The jury sentenced the ex-Balch Springs police officer to 15 years in prison and a $10,000 fine, a sentence that the appeals court upheld Monday.
Former Balch Springs Police Officer Roy Oliver fatally shot Jordan Edwards, 15, after responding to a party in Balch Springs on April 29, 2017.

Roy Oliver will stay behind bars.

The Fifth District Court of Appeals Monday upheld a 2018 Dallas County jury's decision to convict the ex-Balch Springs police officer for the murder of unarmed 15-year-old Jordan Edwards in 2017. The jury sentenced Oliver to 15 years in prison and a $10,000 fine, a sentence that the appeals court upheld Monday.

Oliver fatally shot Edwards, 15, after responding to a party in Balch Springs on April 29, 2017. Edwards was in a vehicle that was leaving the party when Oliver fired his AK-15 rifle five times into the car, striking Edwards in the head, according to testimony at trial.

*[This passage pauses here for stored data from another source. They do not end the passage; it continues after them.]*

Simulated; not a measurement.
{"series": "Added O atoms in amorphous In–Ga–Zn oxide (In:Ga:Zn = 4:2:3)", "what_changes": "the site", "about": "These values are gathered from the members' own records, and the series may have further members that aren't given here. A pair of members is compared in the methods that have both. The methods disagree on it if two put it in opposite orders, each by more than any stated margin, and it's otherwise too close to tell if one is within that margin. Signs are counted likewise. A percentage is null where the mean size is within the margin. Agreement between methods doesn't show that they're right.", "quantities": [{"quantity": "the level (0/−2) from the conduction edge, in eV", "methods_and_checks": ["Plane-wave PAW DFT in our DFT code, in periodic amorphous cells of about 72 metal atoms that a learned potential quenched and r²SCAN relaxed. r²SCAN found the structures, and the hybrids are single points there. DD-PBE0 has 1/ε∞ of exact exchange, and HISS is a double range-separated hybrid. Each site is an O that was chosen at random, apart from its cell's others. \"HSE06, relaxed\" is no single point, but has each structure converged again in HSE06. At each charge DFT relaxed starting structures about the site. Where a first round of those gave a form of the wanted sort, with an even number of electrons, a learned potential proposed more. The lowest form of that sort was taken, which needn't be the lowest in the cell. Where hops were searched, it then settled, step by step, into any lower minimum that it reaches, with its charge kept, over less than 0.2 eV or before any hop. The film wasn't annealed about it. At −2 the added O is an oxide ion like the rest, and is taken to be the one that is left over when all O are matched to the perfect film's sites by the least movement. At 0 two O are bonded, as a peroxide. The first starts lay within about 3.5 Å of the chosen O, and were followed wherever they relaxed to. The charge −1, which has one hole within 4.2 Å of the added O, was searched from their forms. A single hole counts as trapped if two atoms have at least 0.45 of its spin in r²SCAN, by Hirshfeld's moments. r²SCAN tends to spread a hole, and to distort the film too little about it. It may find none where a hybrid would, and the hybrids' single points may bind one too weakly. That, or a missed form, would make the correlation energy U too low. So a hole was also relaxed in HSE06 directly, with the metals pushed back from one O near the defect, and the spin set there. It began from r²SCAN's lowest minimum, or from the form with no hole, and r²SCAN's starts may include its result. In \"HSE06, relaxed\", levels and comparisons between sites take the lower of the two forms, unless that hole went over 4.2 Å away. Where it's over 0.1 eV the lower, those comparisons leave out the other methods' values that involve this charge, as a film's means always do. They leave out those values in every method where HSE06's hole didn't stay at the defect, and r²SCAN's lies over 0.2 eV above one that spread or went elsewhere. A formation energy has the Fermi level at the same method's conduction edge, counts O from ½O₂ at rest, and has Kumagai and Oba's correction for a charge's images. A level (q/q′) is the Fermi level at which those charges' lowest forms tie. Unless they say otherwise, levels are counted from the same method's conduction edge in the perfect cell, with its atoms at rest, so a positive one is in the band. The valence edge is that cell's highest filled level, and a level under it means that the holes would rather be in the band. Two charges' forms may lie at different places, and what is calculated from both then includes the energy of that move. A site that has no such form, as one that traps nothing, has no value. At 30 sites of ten such defects in three compositions, r²SCAN's search was repeated with up to twice the starts and other random shakes. Of their 55 forms, 51 kept their energy within 0.05 eV. The other four differed by 0.3 to 0.5 eV (20 to 35% of r²SCAN's mean gap), two each way, so a search can miss a lower form. In cells four times as large, relaxed again in r²SCAN at the lower cutoff and with no new search, 55 formation energies moved by 0.13 eV, and 39 levels by 0.12 (root mean squares; both about 9% of that gap). Those of charged added O, of two holes and of two trapped electrons moved by up to 0.5. At the same structures, 16 r²SCAN levels differed in VASP by 0.04 eV, and 47 formation energies by 0.08 (root mean squares; 3 and 6% of that gap). From each method's conduction edge, 27 two-electron levels of added O, and of N, F or Cl in an O's place, lay on average 0.60 eV higher in r²SCAN than in the RPA with G₀W₀'s edge, and 0.42 higher in HSE06 (20 and 14% of G₀W₀'s gap). DD-PBE0's and HISS's differed from the RPA's by 2 and 4% of it (root mean squares). No energy or level of this defect in an amorphous film was compared with a measurement, so those and their trends with composition are unchecked. We found no sound measured energy of a peroxide of In, Ga or Zn. In crystals, the enthalpies of making Li₂O₂, SrO₂ and BaO₂ from their metals' oxides and O₂ were compared with measured ones, at 298 K and with r²SCAN's harmonic modes. HSE06's were too high by 0.29 eV for each added O (a root mean square; 49% of their size), which misses our bar of 0.2 eV, DD-PBE0's by 49%, HISS's by 41% and r²SCAN's by 27%. HSE06's changes between metals were off by 17% of the measured changes, within our bar of 50%. HSE06's gap of amorphous InGaZnO₄ is 21% under measured ones, and DD-PBE0's and HISS's are 8 to 9% over."], "members": [{"member": "cell 1, site 120", "note": "Its charges' forms lie 4.2 Å apart.", "r²SCAN": -0.65, "HSE06": -0.8, "DD-PBE0": -1.17, "HISS": -1.25, "HSE06, relaxed": -0.85}, {"member": "cell 1, site 121", "note": "Its charges' forms lie 7.6 Å apart.", "r²SCAN": -0.36, "HSE06": -0.44, "DD-PBE0": -0.8, "HISS": -0.82, "HSE06, relaxed": -0.46}, {"member": "cell 2, site 107", "note": "Its charges' forms lie 2.5 Å apart.", "r²SCAN": -0.91, "HSE06": -1.04, "DD-PBE0": -1.4, "HISS": -1.43, "HSE06, relaxed": -1.07}, {"member": "cell 2, site 113", "note": "Its charges' forms lie 4.3 Å apart.", "r²SCAN": -0.67, "HSE06": -0.83, "DD-PBE0": -1.19, "HISS": -1.19, "HSE06, relaxed": -0.85}, {"member": "cell 3, site 123", "note": "Its charges' forms lie 5.4 Å apart.", "r²SCAN": -1.09, "HSE06": -1.27, "DD-PBE0": -1.65, "HISS": -1.77, "HSE06, relaxed": -1.3}, {"member": "cell 3, site 76", "note": "Its charges' forms lie 3.7 Å apart.", "r²SCAN": -0.58, "HSE06": -0.73, "DD-PBE0": -1.1, "HISS": -1.14, "HSE06, relaxed": -0.75}, {"member": "cell 4, site 127", "note": "Its charges' forms lie 3.5 Å apart.", "r²SCAN": -0.28, "HSE06": -0.29, "DD-PBE0": -0.63, "HISS": -0.45, "HSE06, relaxed": -0.31}, {"member": "cell 4, site 80", "note": "Its charges' forms lie 7.5 Å apart.", "r²SCAN": -0.8, "HSE06": -0.9, "DD-PBE0": -1.26, "HISS": -1.22, "HSE06, relaxed": -0.92}, {"member": "cell 5, site 72", "note": "Its charges' forms lie 5.0 Å apart.", "r²SCAN": -0.37, "HSE06": -0.55, "DD-PBE0": -0.93, "HISS": -0.98, "HSE06, relaxed": -0.59}, {"member": "cell 5, site 96", "note": "Its charges' forms lie 6.1 Å apart.", "r²SCAN": -0.36, "HSE06": -0.55, "DD-PBE0": -0.93, "HISS": -1.05, "HSE06, relaxed": -0.56}, {"member": "cell 6, site 152", "r²SCAN": -0.91, "HSE06": -1.08, "DD-PBE0": -1.45, "HISS": -1.51}, {"member": "cell 6, site 86", "note": "Its charges' forms lie 5.2 Å apart.", "r²SCAN": -0.81, "HSE06": -0.89, "DD-PBE0": -1.26, "HISS": -1.22, "HSE06, relaxed": -0.93}], "agreement": {"margin": 0.05, "all methods": {"on_each_member's_sign": {"agree": 12, "disagree": 0}, "on_each_pair's_order": {"agree": 55, "disagree": 0, "too_close_to_tell": 11}}, "HSE06 against r²SCAN": {"on_each_member's_sign": {"agree": 12, "disagree": 0}, "on_each_pair's_order": {"agree": 60, "disagree": 0, "too_close_to_tell": 6}, "mean_difference": -0.132, "mean_absolute_difference_as_percent_of_the_mean_size": 20.3, "mean_absolute_difference_in_changes_between_members_as_percent_of_their_mean_size": 19.5}, "DD-PBE0 against r²SCAN": {"on_each_member's_sign": {"agree": 12, "disagree": 0}, "on_each_pair's_order": {"agree": 60, "disagree": 0, "too_close_to_tell": 6}, "mean_difference": -0.498, "mean_absolute_difference_as_percent_of_the_mean_size": 76.8, "mean_absolute_difference_in_changes_between_members_as_percent_of_their_mean_size": 23.1}, "HISS against r²SCAN": {"on_each_member's_sign": {"agree": 12, "disagree": 0}, "on_each_pair's_order": {"agree": 55, "disagree": 0, "too_close_to_tell": 11}, "mean_difference": -0.52, "mean_absolute_difference_as_percent_of_the_mean_size": 80.1, "mean_absolute_difference_in_changes_between_members_as_percent_of_their_mean_size": 50.8}, "HSE06, relaxed against r²SCAN": {"on_each_member's_sign": {"agree": 11, "disagree": 0}, "on_each_pair's_order": {"agree": 50, "disagree": 0, "too_close_to_tell": 5}, "mean_difference": -0.155, "mean_absolute_difference_as_percent_of_the_mean_size": 24.9, "mean_absolute_difference_in_changes_between_members_as_percent_of_their_mean_size": 21.2}}}, {"quantity": "the level (0/−1) from the conduction edge, in eV", "methods_and_checks": ["Plane-wave PAW DFT in our DFT code, in periodic amorphous cells of about 72 metal atoms that a learned potential quenched and r²SCAN relaxed. r²SCAN found the structures, and the hybrids are single points there. DD-PBE0 has 1/ε∞ of exact exchange, and HISS is a double range-separated hybrid. Each site is an O that was chosen at random, apart from its cell's others. \"HSE06, relaxed\" is no single point, but has each structure converged again in HSE06. At each charge DFT relaxed starting structures about the site. Where a first round of those gave a form of the wanted sort, with an even number of electrons, a learned potential proposed more. The lowest form of that sort was taken, which needn't be the lowest in the cell. Where hops were searched, it then settled, step by step, into any lower minimum that it reaches, with its charge kept, over less than 0.2 eV or before any hop. The film wasn't annealed about it. At −2 the added O is an oxide ion like the rest, and is taken to be the one that is left over when all O are matched to the perfect film's sites by the least movement. At 0 two O are bonded, as a peroxide. The first starts lay within about 3.5 Å of the chosen O, and were followed wherever they relaxed to. The charge −1, which has one hole within 4.2 Å of the added O, was searched from their forms. A single hole counts as trapped if two atoms have at least 0.45 of its spin in r²SCAN, by Hirshfeld's moments. r²SCAN tends to spread a hole, and to distort the film too little about it. It may find none where a hybrid would, and the hybrids' single points may bind one too weakly. That, or a missed form, would make the correlation energy U too low. So a hole was also relaxed in HSE06 directly, with the metals pushed back from one O near the defect, and the spin set there. It began from r²SCAN's lowest minimum, or from the form with no hole, and r²SCAN's starts may include its result. In \"HSE06, relaxed\", levels and comparisons between sites take the lower of the two forms, unless that hole went over 4.2 Å away. Where it's over 0.1 eV the lower, those comparisons leave out the other methods' values that involve this charge, as a film's means 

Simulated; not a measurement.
{"material": "RhIn on H-terminated diamond(111)", "family": "contacts to diamond", "design": {"semiconductor": "diamond", "face": "(111)", "contact": "RhIn", "termination": "H"}, "name": "RhIn on H-terminated diamond(111)", "semiconductor": "diamond", "semiconductor_face": "(111)", "contact": "RhIn", "contact_structure": "relaxed from COD 1539275", "contact_space_group": "Pm-3m", "spin": "none, so any magnetic order is left out", "terminating_element": "H", "segregated_element": null, "method": "Periodic cells of alternating semiconductor and contact, each with two interfaces and its own orientation of the contact, which takes the strain. The learned potential PET-MAD chose each cell's endings and arrangement. Our DFT code then relaxed all but the semiconductor's middle in r²SCAN (PAW, 480 eV). A barrier joins r²SCAN's Fermi level to the bulk's HSE06 band edges through the electrostatic potential in that middle, with spin–orbit coupling in the valence edge. It and the interface energy are means of the cell's two interfaces. The interface energy is against the bulk semiconductor and the strained contact, whose strain energy is the learned potential's, at the chemical potentials given, which are in the middle of any range that is left free, and against the pure element for any added atoms. That with no reservoir has each cell at the potentials that favour it least, of those that the two crystals allow. A relaxation has settled once its forces are under 0.12 eV/Å and the next step promises under 0.03 eV, or once they are under 0.35 eV/Å and two steps have gained under 0.03 eV.", "check_against_measurements": {"summary": "This method failed its comparison with measurements on such contacts. Against published hole barriers of 38 contacts on bare or terminated diamond, it was 0.62 eV off (root mean square), and 0.31 eV too high on average. The difference between two contacts or terminations was 0.66 eV off, which ties with the 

"note": "In charge 0 the atoms ended in different forms in HSE06 and r²SCAN, so part of their difference is one of structure. A cell of twice the area moves HSE06's energy of charge −1 by +0.31 eV, so the values aren't converged to better than that. In a cell of twice the area, charge 0 didn't stay at the defect or gave no result, so it may be bound only by the small cell.", "HSE06": 0.71, "HISS": 0.79, "r²SCAN": 0.53}, {"member": "1.6 Å into the In₀.₅Ga₀.₅As from interface 2, the lower As-terminated (001) face of In₀.₅Ga₀.₅As under Al₂O₃ (started beside As5)", "note": "A cell of twice the area moves HSE06's energy of charge −1 by +0.16 eV, so the values aren't converged to better than that.", "HSE06": 0.91, "HISS": 0.94, "r²SCAN": 0.72}, {"member": "6.9 Å into the In₀.₅Ga₀.₅As from interface 1, the upper As-terminated (001) face of In₀.₅Ga₀.₅As under Al₂O₃ (started beside As54)", "HSE06": 2.19, "HISS": 2.43, "r²SCAN": 1.93}], "agreement": {"margin": 0.05, "all methods": {"on_each_member's_sign": {"agree": 7, "disagree": 0}, "on_each_pair's_order": {"agree": 19, "disagree": 0, "too_close_to_tell": 2}}, "HISS against HSE06": {"on_each_member's_sign": {"agree": 7, "disagree": 0}, "on_each_pair's_order": {"agree": 19, "disagree": 0, "too_close_to_tell": 2}, "mean_difference": 0.101, "mean_absolute_difference_as_percent_of_the_mean_size": 10.1, "mean_absolute_difference_in_changes_between_members_as_percent_of_their_mean_size": 13.7}, "r²SCAN against HSE06": {"on_each_member's_sign": {"agree": 7, "disagree": 0}, "on_each_pair's_order": {"agree": 19, "disagree": 0, "too_close_to_tell": 2}, "mean_difference": -0.244, "mean_absolute_difference_as_percent_of_the_mean_size": 24.3, "mean_absolute_difference_in_changes_between_members_as_percent_of_their_mean_size": 7.9}}}, {"quantity": "the level +1/−1, in eV over the valence edge of In₀.₅Ga₀.₅As", "methods_and_checks": ["Plane-wave PAW DFT, with waves that fade out about a cutoff of 510 eV and end at 561, the one k-point (¼, ¼, ¼) and 0.01 eV of Gaussian smearing. The meta-GGA r²SCAN and the screened hybrid HSE06 each relaxed all the atoms, at a fixed lattice. Each cell is a periodic stack of 200 to 350 atoms or so, and a charge's images are corrected for in a model of layered dielectrics. Each charge has the lowest form that a search found near that site with the charge kept at the defect. Where a level lies outside the stack's gap, one of its charges is only metastable, and may lie several eV over a form that gives its carrier to the bands. A layer's band edges are calculated apart, in the same functional on a k-mesh, and lined up by the potential at its inner atoms. They are the bulk material's, and lack a thin layer's confinement, though a monolayer's are those of the lone sheet. A crystal's have r²SCAN's shift from spin–orbit coupling, which nothing else has, and a glass's lie in the tails of its bands. Against 10 measured levels of dangling bonds at Si and SiC under SiO₂, HSE06 was 0.58 eV off on average (28% of the gap). That failed our check, as it did no better between like cases than predicting no change. On Si its +1/0 levels were on average 0.31 eV too low (28%), and its 0/−1 levels 0.13 eV too high (12%). On SiC those of a C adatom over a second-layer C, which may not be the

RELATED: Roy Oliver moved to state prison in Huntsville

Oliver testified that he shot at the car because he feared his partner, officer Tyler Gross, was in danger. Body camera footage showed the car was moving away from the officers, and Gross testified that he wasn't in fear for his safety.

In 2018, the jury deliberated for more than five hours before returning a conviction.  It was the first murder conviction of a police officer in Dallas County in more than 40 years.

The basis for much of Oliver's appeal, according to court documents, stemmed from Garrity v. New Jersey, a U.S. Supreme Court case from 1967 that held that law enforcement officers and other public employees have the right to not self-incriminate themselves if those statements would result in the loss of employment. 

RELATED: Community responds to 15-year sentence handed down to cop convicted of murder

The ruling led to the so-called "Garrity warning," which investigators give to suspects in internal and administrative investigations in the same way Miranda rights are read to criminal suspects. 

Oliver's attorneys argued that statements he made on the stand qualified for protection under the Garrity warning. The appeals court ruled that they did not. 

Oliver will be eligible for parole after he has served seven-and-a-half years in prison.